Friday, January 15, 2010

Thoughts on top TV: the Guardian Top 50 TV drama shows and missing hobby-horse choices

Earlier in the week, the Guardian TV Club provided its list of the Top 50 TV drama shows of all time.

The list in full - with my own notes on whether I watched it [avidly, inconsistently], can recall it being on TV, haven't yet got around to it, or wouldn't really be bothered:

1. The Sopranos - watched, fairly consistently, til C4 started mucking around with the schedules and channels
2. Brideshead Revisited - barely recalled if I am honest
3. Our Friends in the North - avidly consumed and vividly stuck in my memory
4. Mad Men - *whistles* erm, haven't got around to this yet, for shame!
5. A Very Peculiar Practice - recalled as weird and grown-up
6. Talking Heads - watched some, but at the time felt to be an acquired taste. I think I needed to be older to appreciate
7. The Singing Detective - recognised it as important but didn't watch
8. Oranges Are Not the Only Fruit - watched
9. State of Play - gripped from start to (rather disappointing) finish. Since it stars the god-like Bill Nighy, it could do no wrong
10. Boys From the Blackstuff - recalled but unsure how much I watched it at the time
11. The West Wing - duh. Addicted. But C4 did nothing to help with its scheduling.
12. Twin Peaks - watched seasons 1 with Neil, lost the plot in s2 (rather like those making it)
13. Queer as Folk - I knew it was on, and have since seen lots of bits of the episodes, but for shame I still haven't watched the whole thing.
14. The Wire - it is an acquired taste, and probably one worth acquiring.

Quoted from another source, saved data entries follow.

Relaxed structures: MgPb3Sn2Se6

In MgPb3Sn2Se6, every Se atom was replaced by S or Te. Each began in the structure of MgPb3Sn2Se6, and the atoms and the lattice relaxed within its symmetry.

MgPb3Sn2Se6 (P3m1), relaxed in PBEsol (VASP):
{"group": "P3m1", "cell": {"a": 4.203, "c": 20.71}, "sites": [["Mg", "1a", 0, 0, 0.0013], ["Pb", "1b", "1/3", "2/3", 0.1604], ["Pb", "1b", "1/3", "2/3", 0.6677], ["Pb", "1c", "2/3", "1/3", 0.8425], ["Se", "1a", 0, 0, 0.2484], ["Se", "1a", 0, 0, 0.7552], ["Se", "1b", "1/3", "2/3", 0.4141], ["Se", "1b", "1/3", "2/3", 0.933], ["Se", "1c", "2/3", "1/3", 0.0701], ["Se", "1c", "2/3", "1/3", 0.5793], ["Sn", "1a", 0, 0, 0.4969], ["Sn", "1c", "2/3", "1/3", 0.331]]}

MgPb3Sn2Se6 (P3m1), relaxed in vdW-DF2 (VASP):
{"group": "P3m1", "cell": {"a": 4.403, "c": 21.793}, "sites": [["Mg", "1a", 0, 0, 0.0009], ["Pb", "1b", "1/3", "2/3", 0.1585], ["Pb", "1b", "1/3", "2/3", 0.6692], ["Pb", "1c", "2/3", "1/3", 0.8434], ["Se", "1a", 0, 0, 0.2461], ["Se", "1a", 0, 0, 0.7566], ["Se", "1b", "1/3", "2/3", 0.414], ["Se", "1b", "1/3", "2/3", 0.9342], ["Se", "1c", "2/3", "1/3", 0.0681], ["Se", "1c", "2/3", "1/3", 0.5816], ["Sn", "1a", 0, 0, 0.4978], ["Sn", "1c", "2/3", "1/3", 0.3297]]}

MgPb3Sn2Se6 (P3m1), relaxed in HSE06 (VASP):
{"group": "P3m1", "cell": {"a": 4.237, "c": 20.942}, "sites": [["Mg", "1a", 0, 0, 0.0012], ["Pb", "1b", "1/3", "2/3", 0.1597], ["Pb", "1b", "1/3", "2/3", 0.668], ["Pb", "1c", "2/3", "1/3", 0.843], ["Se", "1a", 0, 0, 0.2479], ["Se", "1a", 0, 0, 0.7556], ["Se", "1b", "1/3", "2/3", 0.414], ["Se", "1b", "1/3", "2/3", 0.9332], ["Se", "1c", "2/3", "1/3", 0.0699], ["Se", "1c", "2/3", "1/3", 0.5799], ["Sn", "1a", 0, 0, 0.497], ["Sn", "1c", "2/3", "1/3", 0.3306]]}

MgPb3Sn2S6 (P3m1), relaxed in PBEsol (VASP):
{"group": "P3m1", "cell": {"a": 4.046, "c": 20.03}, "sites": [["Mg", "1a", 0, 0, 0.0015], ["Pb", "1b", "1/3", "2/3", 0.1595], ["Pb", "1b", "1/3", "2/3", 0.668], ["Pb", "1c", "2/3", "1/3", 0.8436], ["S", "1a", 0, 0, 0.248], ["S", "1a", 0, 0, 0.7558], ["S", "1b", "1/3", "2/3", 0.4138], ["S", "1b", "1/3", "2/3", 0.9344], ["S", "1c", "2/3", "1/3", 0.0688], ["S", "1c", "2/3", "1/3", 0.5792], ["Sn", "1a", 0, 0, 0.4969], ["Sn", "1c", "2/3", "1/3", 0.3306]]}

MgPb3Sn2S6 (P3m1), relaxed in HSE06 (VASP):
{"group": "P3m1", "cell": {"a": 4.081, "c": 20.245}, "sites": [["Mg", "1a", 0, 0, 0.0012], ["Pb", "1b", "1/3", "2/3", 0.1586], ["Pb", "1b", "1/3", "2/3", 0.6683], ["Pb", "1c", "2/3", "1/3", 0.844], ["S", "1a", 0, 0, 0.2473], ["S", "1a", 0, 0, 0.7565], ["S", "1b", "1/3", "2/3", 0.4138], ["S", "1b", "1/3", "2/3", 0.9346], ["S", "1c", "2/3", "1/3", 0.0687], ["S", "1c", "2/3", "1/3", 0.5801], ["Sn", "1a", 0, 0, 0.4969], ["Sn", "1c", "2/3", "1/3", 0.33]]}

MgPb3Sn2Te6 (P3m1), relaxed in PBEsol (VASP):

Undoubtedly brilliant, ruined only slightly by the adulation heaped upon it.
15. Six Feet Under - again, ruined by C4 scheduling. Great whilst I watched it, but didn't pursue.
16. How Do You Want Me? - erm... great cast, but I'm not aware I ever watched this
17. Smiley's People - didn't knowingly watch this
18. House of Cards - addicted to all three series. I couldn't possibly comment any further.
19. Prime Suspect - interestingly the first and I think third series (with Peter Capaldi in a significant role) are the ones that have stayed with me most.
20. Bodies - I know many who loved this, but I never got into it. (see below for one reason why)
21. Tinker, Tailor, Soldier, Spy - I think I watched it, but it hasn't stuck in my memory
22. Buffy the Vampire Slayer - I have a deep awareness of every episode which over-steps nerdy.
23. Cracker - Gripping and uncomfortable viewing at times, but
24. Pennies From Heaven - I was a bit too young to be watching, so just awareness at the time.
25. Battlestar Galactica - though the original version has its addicts, the new version hit a whole new level of awesome. Still rate the mini-series which preceded the series proper as some of the best TV ever. I haven't worked my way through the final season yet though.
26. Coronation Street - never really a soap fan, but had passages where I watched regularly.
27. The Jewel in the Crown - watched, with my parents
28. The Monocled Mutineer - half watched. Knew it was important
29. Clocking Off - watched the first series, and then lost track.
30. Inspector Morse - I must have seen all of them, yes?
31. This Life - Neil got me into this and we were slightly ahead of the repeats curve before everyone got one board with the show. It still tears my gut to recall Milly's furious punch on which the show ended.
32. Band of Brothers - never watched it, never felt a need to watch.
33. Hill Street Blues - addicted as I grew up.
34. The Prisoner - watched on DVD. Insane stuff - in a good way. I think.
35. St Elsewhere - Dipped in an out.
36. The L Word - never watched it and despite friends attempts to pull me in, I actually don't think I'm that bothered.
37. The Shield - Rev/Views may fall out with me for not having watched this avidly. I've caught some parts of some series (mostly with Forest Whittaker) but it didn't stick with me across the scheduling.
38. Brookside - never a fan, but occasional bits caught over the years. I recognise its importance.
39. 24 - series one, a work of astonishing invention. s2, a little more. S3 onwards, no Sky TV. Are there enough hours in the year to work through this many box-sets?
40. The Twilight Zone - of its time, a classic. Some of them STILL give the heebees.
41. Pride and Prejudice - I didn't watch this at the time, but somehow feel I have watched it since. A frothy reinvention of a classic.
42. Red Riding - bleak, bleak and more bleak. A difficult one to enjoy re-watching.
43. Oz - important, dark, violent. Should have watched it, but haven't.
44. The Street - erm, haven't actually watched it
45. The X-Files - I've mostly lost heart with such conspiracy-theory nonsense but it remains utterly watchable and was genius in its time (til Chris Carter got an 'its-all-about-God'-complex)
46. Bleak House - Loved it. one of the best recent Dickens adaptations for sure.
47. The Sweeney - watched it, even though it was 'naughty', whenever I could. Ground-breaking in its day, but Life and Mars highlighted how far we have come from those days
48. EastEnders - really? maybe I just don't watch soaps enough (at all these days) to get the importance
49. Shameless - tried to watch it, hated it with a fiery passion.
50. Grange Hill - important in its day, whenever that was. I watched it through school for sure.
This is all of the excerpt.